19 Mar 2009 | 15.30 Europe/London
Analysys Mason have produced a report "Delivering High Quality Video Services Online" which forecasts substantial growth in the bandwidth required for delivery of video over broadband networks.

The report was commissioned and published by OFCOM as part of their technical research program. 

At 122 pages the report covers the subject in some detail. In essence it concludes that under any realistic forecast the bandwidth required for video delivery is going to grow to between 300 and 2000 kbits/s per household in the busiest hour by 2018.  For comparison the current bandwidth provision is around 25 kbits/s per user of which 20% is for video services.

The report predicts the extra costs of delivering this bandwidth and proposes a number of measures to contain the cost to a few £ per month per line - traffic management of P2P, use of multicast video broadcasting and content cacheing of video services in telephone exchanges.
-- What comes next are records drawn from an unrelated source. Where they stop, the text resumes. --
Calculated properties

With r2SCAN + spin-orbit coupling, we obtain for electrons in ZnScF5 (space group C2/c) a 600 K Seebeck coefficient when doped to 1e+18 carriers per cubic centimeter of -572 μV K⁻¹, a 600 K Seebeck coefficient when doped to 1e+19 carriers per cubic centimeter of -375 μV K⁻¹, a 600 K Seebeck coefficient when doped to 1e+20 carriers per cubic centimeter of -195 μV K⁻¹ and a 600 K Seebeck coefficient when doped to 1e+21 carriers per cubic centimeter of -89 μV K⁻¹.
With DFT (r2SCAN), we obtain for yttrium oxytungstate (Y2WO6) (space group P212121) (T = 600 K) a lattice thermal conductivity (κ_l) along [100] of 2.1 W/m·K, a LTC along the b-axis of 2.0 W/m·K and a lattice thermal conductivity along the c axis of 2.0 W/m·K.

Computed values

Q: What does HSE06 give for the (01-1) surface of Mn3Fe4V6O24 (P-1) (ending in O over half a plane of Mn2O2 and VO2, from the bulk band edges)?
A: The E_vac − E_VBM is 7.18 eV.

Task: estimate the r2SCAN result for face-centered cubic Au (1 1 0) (top layer Au, then Au).
Answer: vertical relaxation of surface gold (negative towards the centre of the slab) -0.12 Å

Task: estimate the r2SCAN with HSE06 band edges result for Ga(Ti) in triclinic Ti2O(PO4)2 (P-1) (site 2i at 0.14 0.38 0.31) (remark: further charges may be stable).
Answer: no. of unpaired e⁻ (charge 0) 1 and no. of unpaired e⁻ (charge -1) 0.00

Q: What does r2SCAN with HSE06 band edges give for Mg(La) in monoclinic LaTa3O9 (C2/m) (in the growth that favours it most) (remark: further charges may be stable)?
A: The formation energy E_f of the defect with charge +1 for a Fermi level at the top of the valence band is 2.23 eV and the formation energy E_f of the defect with charge -1 for a Fermi level at the top of the valence band is 3.76 eV.

Task: estimate the r2SCAN result for layered perovskite Sr2MoO4 (1 0 1) (I4/mmm) (top layer O, then Sr and, on the other side, top layer Sr, then O).
Answer: average surface energy 1.23 J/m2 and mean tensile surface stress averaged over in-plane directions 0.1 N/m

Q: What does r2SCAN give for monoclinic Nd2HgO4 (0 0 1) (C2/m) (top layer O, then Hg, from the bulk band edges) (remark: 4f levels left out)?
A: The E_vac − E_VBM is 6.30 eV.

Task: estimate the r2SCAN result for the (010) surface of NdNiAl4 (Cmcm) (ending in half a plane of Al over Al).
Answer: specific surface energy 1.34 J/m2

Q: What does r2SCAN with HSE06 band edges give for Eu(Sm) in triclinic SmBO3 (site 2i at 0.44 0.22 0.81, in the growth that favours it most)?
A: The E_form (EF at midgap) is 0.03 eV.

Task: estimate the r2SCAN result for orthorhombic Ti5C4N (0 0 1) (Immm) (top layer a half layer of TiN, then TiC).
Answer: vertical relaxation of surface titanium (negative towards the centre of the slab) -0.22 Å and vertical relaxation of surface nitrogen (negative towards the centre of the slab) -0.14 Å

Q: What does r2SCAN give for tetragonal Ba2AgAu3Zn4 (1 1 2) (P-4m2) (top layer AuZn, then Ba2AgAuZn2)?
A: The mean in-plane tensile surface stress is 0.1 N/m.

Q: What does r2SCAN give for tetragonal PdGa5 (1 1 0) (I4/mcm) (top layer 2 Ga, then Ga)?
A: The WF is 4.31 eV.

Task: estimate the r2SCAN with HSE06 band edges result for La(Sr) in monoclinic SrCuInS3 (P2_1/m) (in the growth that favours it most) (remark: further charges may be stable).
Answer: E_form (EF at midgap) 0.44 eV

Task: estimate the r2SCAN with HSE06 band edges result for Se(S) in triclinic Cu2ZnSnSe3S (P1) (in the growth that favours it most).
Answer: formation energy E_f of the defect with charge 0 for a Fermi level at the top of the valence band -0.09 eV

Q: What does HSE06 give for Li(Sn) in tetragonal Sn2O(SO4) (P-42_1c) (site 8e at 0.02 0.29 0.76)?
A: The transition level ε(1+/1-) measured from the VBM is 1.21 eV and the transition level ε(1+/1-) measured down from the CBM is 3.38 eV.

Q: What does r2SCAN with HSE06 band edges give for V(Sn) in cubic SnS2 (Fd-3m)?
A: The zero-phonon line for hole capture in charge state +1 is 1.05 eV, the relaxation energy for hole capture in charge state +1 is 0.85 eV, the ⟨ħω⟩ (h⁺ capture, initial q = +1) is 19 meV, the Huang–Rhys factor S (lower bound, hole capture, q = +1) is 44.5 and the classical barrier height Eb for nonradiative h⁺ capture at q = +1 is 0.01 eV.

Task: estimate the r2SCAN result for hexagonal BaZn3ScGaO7 (10-10) (P6_3mc) (top layer 2 O, then BaZnScO).
Answer: vertical relaxation of surface oxygen (negative towards the centre of the slab) -0.18 Å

[HISS] WMoIrCo [Pmmm] (remark: without LO-TO splitting): top zone-centre optical mode = 250 cm-1
[DFT (PBEsol)] LuAgOS [Cmme]: Voigt–Reuss–Hill shear modulus = 32.76 GPa, isotropic Young's modulus in the Voigt–Reuss–Hill (VRH) scheme = 87.97 GPa, Voigt-Reuss-Hill Poisson ratio ν_VRH = 0.343, polycrystalline P-wave velocity = 4.064 km s⁻¹, transverse acoustic velocity vT in polycrystalline form = 1.988 km s⁻¹
[LAK] FeGa2Te4 [P-42m] (remark: not the ground state): net magnetization = 0.57 μB/atom
[r²SCAN+SOC] HfNbRuZn [I4/mmm], +1.12% shear strain between [001] and [110]: N(E) within ~0.2 eV of EF = 0.693 states/eV per atom, E_strained − E_unstrained = 0.386 meV atom⁻¹, tangential stress = 0.683 GPa
[r²SCAN+rVV10] Ni₃Ga₂Al [P4/mmm]: V/N = 11.7 Å³ per atom
[DFT-LDA] BaSe₂S [Cc] (remark: doubtful: it relaxed to a cell whose proportions differ from the given one's by over 8%): lowest zone-centre optic mode frequency (negative when imaginary) = 34.09 cm-1
[hybrid DFT (HSE06)] Sr₄YSc₇O₁₆ [Pm] (remark: doubtful: the cell isn't fully relaxed): electron band mass = 0.78 m0
[DFT (r2SCAN)] Sr₃Ti₂ZrO₉ [P3̄m1], +2.4% biaxial strain in the (0001) plane: E_strained − E_unstrained = 15.32 meV atom⁻¹, average in-plane stress (σxx + σyy)/2 (tensile > 0) = 7.875 GPa
[vdW-DF-cx] Sn₂ZrSe₅Te [Cm]: V/N = 27.0 Å³ per atom
[r²SCAN+SOC] MgInAl [Imma]: ΔHf = 0.07 eV/atom
[PET-MAD-S 1.6 (machine-learned potential)] PtSeO₄ [I4̄]: V/N = 13.4 Å³ per atom
[r²SCAN+D3(BJ)] HfSiS4 [I41/amd]: lowest zone-centre optic mode frequency (negative when imaginary) = -54.52 cm-1, mean electronic dielectric constant ε∞ = 7.582, n∞ (orientational average) = 2.753, birefringence n∥ − n⊥ relative to the optic axis = 0.232
[DFT (r2SCAN)] InGa₃As₂Sb₂ [Amm2]: V/N = 27.3 Å³ per atom
[DFT-LDA] Ti₃VNiZn [Imm2] (remark: doubtful: it includes the strain energy of another functional's geometry): ΔHf = -0.14 eV/atom
[optPBE-vdW] TiTaCu [P4/nmm]: ΔHf = -0.08 eV/atom
[hybrid DFT (HSE06)] Sc₂NiAg [Fm3̄m] (remark: doubtful: it includes the strain energy of another functional's geometry): ΔHf = -0.33 eV/atom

{"formula": "Ta2Mn", "sg": "I4/mcm, #140", "xc": "HSE06 hybrid DFT", "single-crystal elastic constant C13 [GPa]": 75.29, "single-crystal elastic constant C33 [GPa]": 257.6, "single-crystal elastic constant C44 [GPa]": 80.70, "highest Γ-point phonon frequency of the simulation cell [cm^-1]": 334.2, "max. atomic spin moment ms [Bohr magnetons]": 3.104, "polycrystalline Poisson's ratio ν (Hill average)": 0.281}
{"formula": "Li3VS3Se", "sg": "R3m, #160", "xc": "HSE06 hybrid DFT", "highest Γ-point phonon frequency of the simulation cell [cm^-1]": 531.4}
{"formula": "Ta2WCo", "sg": "Fm-3m", "case": "on the lattice of Ta2WRu", "xc": "GGA-PBEsol", "N(E) within ~0.2 eV of EF [states/eV per atom]": 0.677, "Fermi velocity averaged over the Fermi surface [10⁵ m/s]": 3.545, "DOS spin polarization near EF [%]": 41.32, "max. atomic spin moment ms [Bohr magnetons]": 1.034}
{"formula": "BiTeF", "sg": "P63mc, #186", "case": "(0001) biaxial strain, ε∥ = +2%, ε⊥ = 0", "xc": "AM05", "E_strained − E_unstrained [meV atom⁻¹]": 6.307, "mean in-plane normal stress in the tension-positive convention [GPa]": 1.755}
{"formula": "Ba2N2Br", "sg": "C2/c", "xc": "PET-OMat-S (machine-learned potential)", "V/N [Å^3/atom]": 26.0}
{"formula": "Sn4SiGe3", "sg": "R3m, #160", "xc": "PET-OMat-S (machine-learned potential)", "formation energy [eV atom⁻¹]": 0.10}
{"formula": "ZrAuAl2", "sg": "P4/mmm, #123", "xc": "HSE06 hybrid DFT", "N(E) within ~0.2 eV of EF [states/eV per atom]": 0.322, "Fermi velocity averaged over the Fermi surface [10⁵ m/s]": 7.196, "G_Hill [GPa]": 68.55, "E_VRH [GPa]": 173.9, "single-crystal elastic constant C11 [GPa]": 204.3, "single-crystal elastic constant C12 [GPa]": 96.28}
{"formula": "CaPdN", "sg": "P4/mmm", "xc": "r2SCAN meta-GGA", "phonon contribution to the basal-plane electrical resistivity at room temperature [uOhm cm]": 54.18, "phonon-limited electrical resistivity ρc at room temperature [uOhm cm]": 2.429, "λ": 0.159, "electronic MFP λe (T = 300 K) [nm]": 16.90}
{"formula": "ScZrGa", "sg": "I4mm, #107", "xc": "GGA-PBEsol", "density [g/cc]": 5.734, "mean NN distance [Å]": 2.907, "lattice parameter a [Å]": 3.178, "c lattice constant [Å]": 11.81, "average nearest-neighbor distance at the 12-coordinate Ga site [Å]": 2.998}
{"formula": "LuKO2", "sg": "R-3m, #166", "xc": "HSE06 hybrid DFT", "V/N [Å^3/atom]": 18.0}
{"formula": "Cd3ZnS4", "sg": "P-4m2, #115", "xc": "GGA-PBEsol", "lowest zone-center optical phonon frequency (negative if imaginary) [cm^-1]": 44.10, "directionally averaged lattice thermal conductivity κL at room temperature [W/mK]": 9.678, "κph(300 K) perpendicular to the c axis [W/mK]": 10.03, "lattice thermal conductivity in the c direction at room temperature [W/mK]": 8.985, "orientation-averaged phonon thermal conductivity at room temperature for isotopically pure material [W/mK]": 10.08}
{"formula": "NaTl2NbSe4", "sg": "I-42m, #121", "xc": "rMGGAC", "remark": "doubtful", "effective mass of electrons [m0]": 0.91}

gas-phase dissociative electron attachment e⁻ + BCl(NEtMe) → B(NEtMe) + Cl⁻; PBE0-D3(BJ)//ωB97X-D3(BJ) (remark: not checked against measurements); thermochemical threshold energy at 0 K 0.51 eV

It is assumed that the most constrained part of the network is the exchange backhaul to the core network, however it is possible that most BT Wholesale based IPStream customers will currently be limited by the capacity of their ISP connection to the core network. Analysys Mason did their analysis on the basis of 21CN systems as IPStream will be phased out over the next few years.

[ OFCOM ]
krazykizza says:
25kbit/s is nothing. I stream, download and upload a total of 5GB at least each day. I need alot more than what they are suggesting is the average. 2018 will be more like 2012, and it won't be 2000kbit/s; it will be something more in the region of 20000kbit/s to allow for HD content.